Keet v. Baker

141 Mo. 175 | Mo. | 1897

Brace, J.

— This is an action in ejectment to recover possession of lot number 8 in Curtis addition to the city of Springfield. The petition is in common form. The answer a general denial. Hatfield and Tracy, who were the owners of the premises, on the twenty-seventh .of May, 1889, executed a deed of trust thereon of that date to secure their promissory note for $1,650, payable June 4, 1894, to the Lombard Investment Company. Afterward on the twenty-third of February, 1892, the said Hatfield and Tracy conveyed the premises to P. H. Oliver by deed of that date containing the following stipulation: “This deed is made subject to a deed of trust to the Lombard Investment Company, for the sum of $1,650, and all interest on the same, recorded in the recorder’s office of Greene county, Missouri, in deed of trust record book 26, page 500, *178which grantee hereby assumes a,nd agrees to pay, as part of the consideration herein.”

On the twelfth day of April, 1892, the said Oliver, by deed of that date, containing the same stipulation, conveyed the premises to Samuel H. Horine. At this date there was standing on the records of the circuit, court of Greene county,' a judgment in favor of the defendant Baker against the said Horine for $100 and costs. Afterward, on the thirty-first of August, 1892, the said Horine, by deed of that date containing the same stipulation as before, conveyed the premises to John 0. Keet, and on the twenty-second of December, 1892, the said John C. Keet, by his deed of that date containing the same stipulation as before, conveyed the premises to Josiah T. Keet, who thereafter died, and by his last will admitted to probate in March, 1894, appointed his son, the plaintiff James E. Keet, and his wife, Elizabeth Keet, executors thereof.

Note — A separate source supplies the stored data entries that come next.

First-principles data

At the PET-MAD-S 1.6 (machine-learned potential) level, Zr₄Co₃NiSi₄ (space group Pm) shows a volume per atom of 15 A^3/atom.

According to HSE06+D3(BJ), ordered SnS₀.₈Se₁.₂ (space group P3m1) has a calculated Eg of 1.2 eV. Measurements on SnS0.8Se1.2 (alloy, P-3m1) find an optical gap of 1.53 eV (300 K, piezoreflectance).

At the MS-B86bl level, Cs₄Mg₂Cd₂Sb₃As (space group Fmm2) (under 2 GPa pressure) shows a directionally averaged hole effective mass (harmonic mean) of 0.395 m_0.

According to DFT-r2SCAN, InGaZnO₄ (space group R3m) ((101̄0) in-plane biaxial strain of +0.5%) (remark: doubtful) has a directionally averaged hole effective mass (harmonic mean) of 1.252 m_0.

According to DFT-PBEsol, ordered EuS₀.₅Te₀.₅ (space group P4/mmm) has a lattice parameter a of 4.303 angstrom, a c of 6.098 angstrom, a crystallographic density Dx of 6.818 g/cm³, a mean distance to the closest neighbouring atom of 3.043 angstrom, a shortest Eu nearest-neighbour distance of 3.043 angstrom and a maximum first-shell Eu–neighbour separation r_max of 3.049 angstrom.

At the B3PW91 level, C6H8N10O10 (space group P-1) (+0.8% biaxial strain in the (010) plane) shows a calculated Eg of 3.9 eV.

According to DFT-r2SCAN, CaAuBi (space group P6₃mc) has a power reflection coefficient at 589 nm of 50.72 %, an optical constant n at 589 nm of 4.417, an extinction coefficient at 589 nm of 2.551, an optical constant n at 193 nm of 1.364 and an extinction coefficient at 193 nm of 1.998.

At the DFT-r2SCAN level, L21 TiRu₂Ga shows an electronic DOS in a window of about ±0.2 eV centered on the Fermi energy of 0.823 states/eV per atom, an average band velocity magnitude at EF of 3.459 10⁵ m/s, a polycrystalline shear modulus in the Voigt-Reuss-Hill approximation of 99.94 GPa, an E_Hill of 262.2 GPa, a C11 of 345.1 GPa and a C12 of 175.3 GPa.

According to DFT-PBEsol, RhPd₈ (space group I4/mmm) ((001) in-plane biaxial strain of +0.75%) has a volume per atom of 14 A^3/atom.

At the PET-OMat-S (machine-learned potential) level, NiPt₄Al₅ (space group P3m1) shows a bulk modulus K of 135 GPa.

According to MACE-MPA-0 (machine-learned potential), YbAsO4 (space group I41/amd) (-3% uniaxial strain along [001]) has a total energy per atom referenced to zero strain of 6.500 meV per atom and a uniaxial stress (+ tensile, − compressive) of -4.825 GPa.

At the DFT-PBEsol level, TiMnCoGa (space group F4̄3m) ((001) in-plane biaxial strain of -1.6%) shows a volume per atom of 12 A^3/atom.

At the LDA+U level, C₄Cl₃CoO₄Pb (space group R3) (remark: doubtful) shows a directionally averaged hole effective mass (harmonic mean) of 3.324 m_0.

At the HSE06+BSE level, SrGa₂P₂ (space group P6₃/mmc) shows a median of the energy distribution of optical transitions of 3.723 eV.

According to DFT-HSE06, HfNb2Si2C5 (space group R3m) (-4.5% biaxial strain in the (0001) plane) has a calculated Eg of 0.0 eV.

According to DFT-r2SCAN, CuSbAs₂ (space group I4̄2d) ((001) in-plane biaxial strain of -3%) has a lattice parameter a of 5.597 angstrom, a c of 12.01 angstrom, a crystallographic density Dx of 5.918 g/cm³, a mean distance to the closest neighbouring atom of 2.419 angstrom, a shortest Sb nearest-neighbour distance of 2.641 angstrom and a maximum first-shell Sb–neighbour separation r_max of 2.641 angstrom.

At the PET-OMat-S (machine-learned potential) level, Sr2WInO6 (space group Fm-3m) shows a volume per atom of 14 A^3/atom.

At the B3PW91 level, HgZn₇S₇Se (space group P3m1) shows a calculated min. direct gap of 1.538 eV and a median of the energy distribution of optical transitions of 7.325 eV.

According to r2SCAN+D3(BJ), BiTaTe4 (space group C2/m) has a heat of formation of -0.2 eV/atom.

According to DFT-PBEsol, Ga₃Al₃N₅P (space group Pmm2) (uniaxial strain ε = -1% along [010]) has a power reflection coefficient at 589 nm of 18.56 %, an optical constant n at 589 nm of 2.509, an extinction coefficient at 589 nm of 0.102, an optical constant n at 193 nm of 2.478 and an extinction coefficient at 193 nm of 1.933.

At the DFT-PBEsol level, PbSiAs₂ (space group I4̄2d) shows a heat of formation of 0.1 eV/atom.

At the BLYP level, MgTe (space group F-43m) (at 3 GPa) shows a CBM effective mass of 0.18 m_0.

According to DFT-HSE06, Cu₉In₂Ge (space group P4/mmm) ((110) in-plane biaxial strain of +2%) has a calculated Eg of 0.0 eV.

At the v2-sregTM level, V2NbGa2 (space group P4/mbm) shows an electronic DOS in a window of about ±0.2 eV centered on the Fermi energy of 0.507 states/eV per atom.

At the DFT-HSE06 level, Zn₄AlGaO₇ (space group P6₃/mmc) ((0001) in-plane biaxial strain of +1.5%) shows a calculated Eg of 3.0 eV.

At the rev-vdW-DF2 level, TiSHCl (space group R3m) shows a volume per atom of 15 A^3/atom.

At the DFT-r2SCAN level, MgTlO₆Br (space group P312) shows an electronic DOS in a window of about ±0.4 eV centered on the Fermi energy of 0.445 states/eV per atom.

According to MACE-MPA-0 (machine-learned potential), SbAlBP₃ (space group Imm2) (remark: doubtful: it relaxed to a cell whose proportions differ from the given one's by over 8%) has a softest optical mode frequency at q = 0 (negative if unstable) of 54.64 cm-1.

According to M06-SX, CrInTe₄ (space group P2/m) (uniaxial strain ε = -4.5% along [010]) has a maximum site-projected spin moment of 3.306 μB.

At the r2SCAN+D3(BJ) level, PdO2F2 (space group P-1) shows a heat of formation of -0.9 eV/atom.

According to DFT-r2SCAN, K₂CdSiS₄ (space group I4̄2m) has a volume per atom of 28 A^3/atom.

According to DFT-HSE06, MgGa₂SiAs₄ (space group Ama2) has a heat of formation of -0.4 eV/atom.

In June, 1894, the Lombard Investment Company duly assigned in writing and delivered the deed of trust aforesaid, together with the promissory note evidencing the indebtedness, thereby secured, to the plaintiff for the consideration of $1,650.

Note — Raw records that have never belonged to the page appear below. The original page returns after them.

Calculated properties

We ran HSE06 on r2SCAN geometries on an In atom (bonded to 5 O; 2.67 Å from the defect) at interstitial H (charge +1; as a hydroxyl; nearest metals Zn at 2.2 Å, In at 2.6 Å, In at 2.7 Å, In at 2.8 Å and In at 2.9 Å) in amorphous mixed oxide of indium, gallium and zinc in the atomic proportions 10:1:1 (remark: such values missed their lab check, which had only other elements; a learned potential made the glass) and found that its quadrupole coupling C_Q of ¹¹⁵In is -146 MHz.

We ran HSE06 ΔSCF on r2SCAN+rVV10 geometries on a Hf atom (in C4H14HfN3; bonded to 3 N, and to 2 N of the surface) of the adsorbed product of the step N-Hf(NMe2)3* + NH3 → N-Hf(NH2)(NMe2)2* + HNMe2 (earlier: Hf(NMe2)4 binds at N-H and loses NMe2 as HNMe2) on (0001) surface of β-Si3N4 with NH2 and NH coverages of 6.0 and 6.0 nm⁻² (adsorbed at an areal density of 0.67/nm²) (remark: not checked against measurements; the product may have lower forms; less sure for a transition metal in a compound) and found that its core-level Hf 4f7/2 binding-energy shift (relative to Hf bonded to 4 N in gaseous Hf(NMe2)4) is -1.14 eV.

When Zr–N bond scission by HF(aq) in the ZrF3-NHZr(OH)3 cluster model of an oxidized Zr nitride surface (3 added explicit waters, c(etchant) = 1 mol/L, via initial addition of the new group to the metal) is calculated with PBE0-D3(BJ)/SMD//B3LYP-D4 (remark: this method missed its lab check; includes the metal's uptake of water; the metal may hold too few waters; forms with a further bridge, which can be much lower, were left out), the Gibbs energy of the reactant complex relative to the separated reactants (25 °C) is -133.4 kJ/mol, the Gibbs energy of the first transition state relative to the separated reactants (Zr-F forms, 25 °C) is -100.8 kJ/mol, the Gibbs energy of the intermediate relative to the separated reactants (with the bond whole and a new group other than water on the metal, 25 °C) is -180.7 kJ/mol, the Gibbs energy of the second transition state relative to the separated reactants (Zr-N breaks, 25 °C) is -125.3 kJ/mol and the Gibbs energy of the product complex relative to the separated reactants (25 °C) is -219.9 kJ/mol.

We ran scalar-relativistic Hartree-Fock on an isolated pair of neutral Be and Si atoms (lowest electronic state found, head-on collision, by centre-of-mass energy) (remark: not checked against measurements) and found that its distance of closest approach (at 1000 eV) is 0.2408 Å and its distance of closest approach (at 3000 eV) is 0.1274 Å.

We ran ωB97M(2) with measured sublimation enthalpies and rev-vdW-DF2's formation energy of the solid on the deposition reaction MoO2Cl2 + 2 SiCl4 + 7 H2 → MoSi2 + 10 HCl + 2 H2O (solid MoSi2, all other species gaseous) (remark: the same calculation in ωB97M-V missed its lab check) and found that its reaction enthalpy at 298 K is 4.27 eV.

We ran r2SCAN+rVV10 on the reaction [C2H5O]* + Ru(dmbd)(CO)3 → [C2H5O]Ru(dmbd)(CO)2* + CO (Ru(dmbd)(CO)3 = tricarbonyl(2,3-dimethylbutadiene)ruthenium) at a full inhibitor layer of ethanol (bound by EtOH → C2H5O* + ½ H2; 6.7 per nm²), less one molecule per cell, on bare TiN(100) (1.78 nm² cell) (remark: an unconfirmed saddle) and found that its Bader charge of the reacting O atom at the transition state is -1.13 e, its Bader charge of the reacting Ru atom at the transition state is 0.74 e and its Bader charge of the reacting C atom at the transition state is 1.08 e.

We ran r2SCAN-D4//ωB97X-D3(BJ) on the gas-phase dissociative electron attachment e⁻ + SiEtF2 → SiF2⁻ + C2H5 (remark: not checked against measurements) and found that its thermochemical threshold energy at 0 K is 1.24 eV.

When the gas-phase reaction Al(N(CH3)2)2Cl → AlH(N(CH3)2)Cl + CH3NCH2 is calculated with RPBE//PBE0-D3(BJ) (remark: not checked against measurements), the reaction enthalpy at 298 K is 120.4 kJ/mol.

We ran RPBE//rev-vdW-DF2 on CH3N(CH3)CHCHN(CH3)CH3(ads) → CH3N(CH3)CHCN(CH3)CH3(ads) + H(ads) on the Co(0001) surface (remark: not checked against measurements) and found that its reaction energy (each species adsorbed separately) is -0.27 eV.

We ran transition-state theory on HSE06-D3(BJ)//r2SCAN+rVV10 on the reaction [I]* + HfCp(NMe2)3 → NMe2* + [I]Hf(C5H5)(NMe2)2 (HfCp(NMe2)3 = (cyclopentadienyl)tris(dimethylamido)hafnium) at a full inhibitor layer of iodoethane (bound by EtI → C2H5* + I*; 1.7 per nm²) on amorphous HfO2 surface with an OH density of 6.7 nm⁻² (1.19 nm² supercell, gas pressure 10 Pa) (remark: not checked against measurements; from a constrained structure, not a true saddle; one patch of a glass that a learned potential made; with estimated vibrations) and found that its log10 of the rate constant of the reaction from the adsorbed state in s⁻¹ (250 °C) is -3.9.

We ran ωB97M-V//ωB97X-D3(BJ) on gaseous RhS2 (name: rhodium disulfide) (remark: not checked against measurements; a ground state's spin is unsure; a species has a lower, rearranged form) and found that its vertical electron affinity is 2.73 eV.

We ran ωB97M-V//ωB97X-D3(BJ) on the gas-phase dissociation RuH(CO)2⁺ → RuH(CO) + CO⁺ (remark: not checked against measurements) and found that its dissociation energy at 0 K is 8.41 eV.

On the ninth day of July, 1894, the sheriff of Greene county, in pursuance of a sale made on the seventh of July, 1894, under an execution issued upon the judgment aforesaid against Horine, conveyed the premises to the defendant Baker. On the thirty-first of August, 1894, in pursuance of a sale in foreclosure of the deed of trust aforesaid, the trustee conveyed the premises to the plaintiff who, on the sixteenth of March, 1895, instituted this suit. The judgment was for the plaintiff and the defendant appeals.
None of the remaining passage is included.